## Aim of the task:
Scan the records beneath this line for the line holding "Ga$_3$As$_2$P & No." and the line holding "Sc$_2$GaAl$_3$N$_6$ & No.", then transcribe exactly those two and all lines between.

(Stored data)

------------------------------------------------

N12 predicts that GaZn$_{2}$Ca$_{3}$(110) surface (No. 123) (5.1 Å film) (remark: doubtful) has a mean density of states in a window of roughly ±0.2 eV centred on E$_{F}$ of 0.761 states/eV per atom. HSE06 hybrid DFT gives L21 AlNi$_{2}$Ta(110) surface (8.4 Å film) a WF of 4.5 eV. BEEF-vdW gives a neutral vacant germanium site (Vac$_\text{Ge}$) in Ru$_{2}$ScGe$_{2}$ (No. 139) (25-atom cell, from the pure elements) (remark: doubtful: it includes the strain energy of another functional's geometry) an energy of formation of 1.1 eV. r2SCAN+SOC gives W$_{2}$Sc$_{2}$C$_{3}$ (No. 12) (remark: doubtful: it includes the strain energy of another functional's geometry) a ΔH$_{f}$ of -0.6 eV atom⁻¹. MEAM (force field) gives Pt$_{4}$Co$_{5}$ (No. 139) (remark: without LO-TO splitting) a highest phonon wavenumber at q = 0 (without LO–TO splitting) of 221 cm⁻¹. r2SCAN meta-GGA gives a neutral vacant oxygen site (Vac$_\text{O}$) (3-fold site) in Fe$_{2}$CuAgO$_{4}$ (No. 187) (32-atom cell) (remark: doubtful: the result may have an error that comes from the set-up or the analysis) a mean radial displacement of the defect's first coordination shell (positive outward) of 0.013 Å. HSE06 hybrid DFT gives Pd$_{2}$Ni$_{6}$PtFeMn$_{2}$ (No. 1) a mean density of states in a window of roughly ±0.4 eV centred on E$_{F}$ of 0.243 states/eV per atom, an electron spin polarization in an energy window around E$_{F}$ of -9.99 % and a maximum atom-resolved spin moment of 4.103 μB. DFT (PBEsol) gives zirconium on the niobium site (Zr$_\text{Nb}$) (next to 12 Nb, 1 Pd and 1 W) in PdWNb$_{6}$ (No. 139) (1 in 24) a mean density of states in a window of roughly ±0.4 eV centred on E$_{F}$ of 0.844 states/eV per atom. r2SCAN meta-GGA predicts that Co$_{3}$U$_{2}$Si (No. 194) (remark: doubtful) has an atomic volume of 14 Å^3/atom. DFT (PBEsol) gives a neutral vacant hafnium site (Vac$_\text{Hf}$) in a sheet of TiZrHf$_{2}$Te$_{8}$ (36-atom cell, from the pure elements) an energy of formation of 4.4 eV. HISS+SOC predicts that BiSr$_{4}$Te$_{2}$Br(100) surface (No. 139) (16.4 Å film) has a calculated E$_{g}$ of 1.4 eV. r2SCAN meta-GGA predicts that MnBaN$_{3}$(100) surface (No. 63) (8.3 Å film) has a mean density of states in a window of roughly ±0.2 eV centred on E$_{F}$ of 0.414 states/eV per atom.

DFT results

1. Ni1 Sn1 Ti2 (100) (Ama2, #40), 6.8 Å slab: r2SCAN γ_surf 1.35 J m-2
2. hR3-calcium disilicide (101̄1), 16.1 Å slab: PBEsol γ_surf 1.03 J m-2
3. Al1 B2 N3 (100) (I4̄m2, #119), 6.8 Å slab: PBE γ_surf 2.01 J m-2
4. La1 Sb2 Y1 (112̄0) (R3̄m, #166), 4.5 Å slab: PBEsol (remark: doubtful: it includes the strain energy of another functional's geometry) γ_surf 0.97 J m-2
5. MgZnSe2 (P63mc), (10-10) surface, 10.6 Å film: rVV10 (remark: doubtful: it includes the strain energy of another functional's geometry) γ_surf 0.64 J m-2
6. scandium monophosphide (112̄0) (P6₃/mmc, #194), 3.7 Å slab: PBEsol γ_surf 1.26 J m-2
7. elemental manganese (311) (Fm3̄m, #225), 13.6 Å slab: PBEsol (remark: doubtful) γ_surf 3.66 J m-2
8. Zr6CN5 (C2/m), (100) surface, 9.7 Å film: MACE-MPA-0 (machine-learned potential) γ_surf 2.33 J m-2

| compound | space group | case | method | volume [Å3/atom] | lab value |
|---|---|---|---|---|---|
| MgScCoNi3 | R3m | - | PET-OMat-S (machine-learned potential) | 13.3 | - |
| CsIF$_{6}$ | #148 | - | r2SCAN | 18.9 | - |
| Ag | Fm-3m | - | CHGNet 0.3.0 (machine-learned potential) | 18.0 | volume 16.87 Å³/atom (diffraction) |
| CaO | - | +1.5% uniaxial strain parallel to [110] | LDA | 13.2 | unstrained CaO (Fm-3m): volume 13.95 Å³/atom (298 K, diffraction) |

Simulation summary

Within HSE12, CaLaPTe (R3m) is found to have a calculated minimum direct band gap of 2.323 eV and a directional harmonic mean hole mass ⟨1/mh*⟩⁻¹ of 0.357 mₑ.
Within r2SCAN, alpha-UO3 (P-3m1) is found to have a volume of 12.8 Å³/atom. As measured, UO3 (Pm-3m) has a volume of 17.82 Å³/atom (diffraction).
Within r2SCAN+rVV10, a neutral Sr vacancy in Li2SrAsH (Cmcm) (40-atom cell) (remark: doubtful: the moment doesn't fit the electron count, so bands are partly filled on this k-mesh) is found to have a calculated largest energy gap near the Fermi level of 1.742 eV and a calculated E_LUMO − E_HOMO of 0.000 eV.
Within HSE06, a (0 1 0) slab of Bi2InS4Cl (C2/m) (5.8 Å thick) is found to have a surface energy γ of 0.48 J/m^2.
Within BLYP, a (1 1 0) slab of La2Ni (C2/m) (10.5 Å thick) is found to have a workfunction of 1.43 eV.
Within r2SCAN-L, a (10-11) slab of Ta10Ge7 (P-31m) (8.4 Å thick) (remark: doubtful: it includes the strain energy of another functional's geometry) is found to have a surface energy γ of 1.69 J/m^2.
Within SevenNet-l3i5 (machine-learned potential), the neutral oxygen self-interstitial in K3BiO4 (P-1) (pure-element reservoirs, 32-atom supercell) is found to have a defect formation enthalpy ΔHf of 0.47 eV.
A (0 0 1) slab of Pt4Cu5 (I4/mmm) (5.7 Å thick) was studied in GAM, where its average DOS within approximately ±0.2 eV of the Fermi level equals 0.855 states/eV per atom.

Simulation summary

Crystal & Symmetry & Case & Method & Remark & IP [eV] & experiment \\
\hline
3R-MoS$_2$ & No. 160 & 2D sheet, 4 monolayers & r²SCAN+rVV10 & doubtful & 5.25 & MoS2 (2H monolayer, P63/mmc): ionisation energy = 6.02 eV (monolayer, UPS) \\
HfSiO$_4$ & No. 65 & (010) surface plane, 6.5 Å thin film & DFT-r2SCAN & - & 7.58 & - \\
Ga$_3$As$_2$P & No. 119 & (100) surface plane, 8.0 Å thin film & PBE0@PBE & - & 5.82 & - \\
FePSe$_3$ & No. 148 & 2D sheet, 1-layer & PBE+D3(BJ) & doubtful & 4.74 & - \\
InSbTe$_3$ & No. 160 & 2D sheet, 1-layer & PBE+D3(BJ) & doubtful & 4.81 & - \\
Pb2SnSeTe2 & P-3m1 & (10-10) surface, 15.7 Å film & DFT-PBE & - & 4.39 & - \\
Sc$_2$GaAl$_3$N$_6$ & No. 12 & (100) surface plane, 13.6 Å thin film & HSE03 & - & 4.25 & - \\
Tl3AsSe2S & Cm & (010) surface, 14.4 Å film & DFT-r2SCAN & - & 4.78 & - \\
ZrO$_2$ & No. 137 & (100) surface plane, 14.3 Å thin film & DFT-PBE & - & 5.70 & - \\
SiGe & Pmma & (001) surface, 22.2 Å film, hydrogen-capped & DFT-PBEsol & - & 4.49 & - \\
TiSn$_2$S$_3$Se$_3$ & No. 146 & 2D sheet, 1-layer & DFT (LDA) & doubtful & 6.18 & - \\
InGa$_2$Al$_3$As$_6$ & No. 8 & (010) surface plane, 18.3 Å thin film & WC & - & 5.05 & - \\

------------------------------------------------

## Exercise result:
Ga$_3$As$_2$P & No. 119 & (100) surface plane, 8.0 Å thin film & PBE0@PBE & - & 5.82 & - \\
FePSe$_3$ & No. 148 & 2D sheet, 1-layer & PBE+D3(BJ) & doubtful & 4.74 & - \\
InSbTe$_3$ & No. 160 & 2D sheet, 1-layer & PBE+D3(BJ) & doubtful & 4.81 & - \\
Pb2SnSeTe2 & P-3m1 & (10-10) surface, 15.7 Å film & DFT-PBE & - & 4.39 & - \\
Sc$_2$GaAl$_3$N$_6$ & No. 12 & (100) surface plane, 13.6 Å thin film & HSE03 & - & 4.25 & - \\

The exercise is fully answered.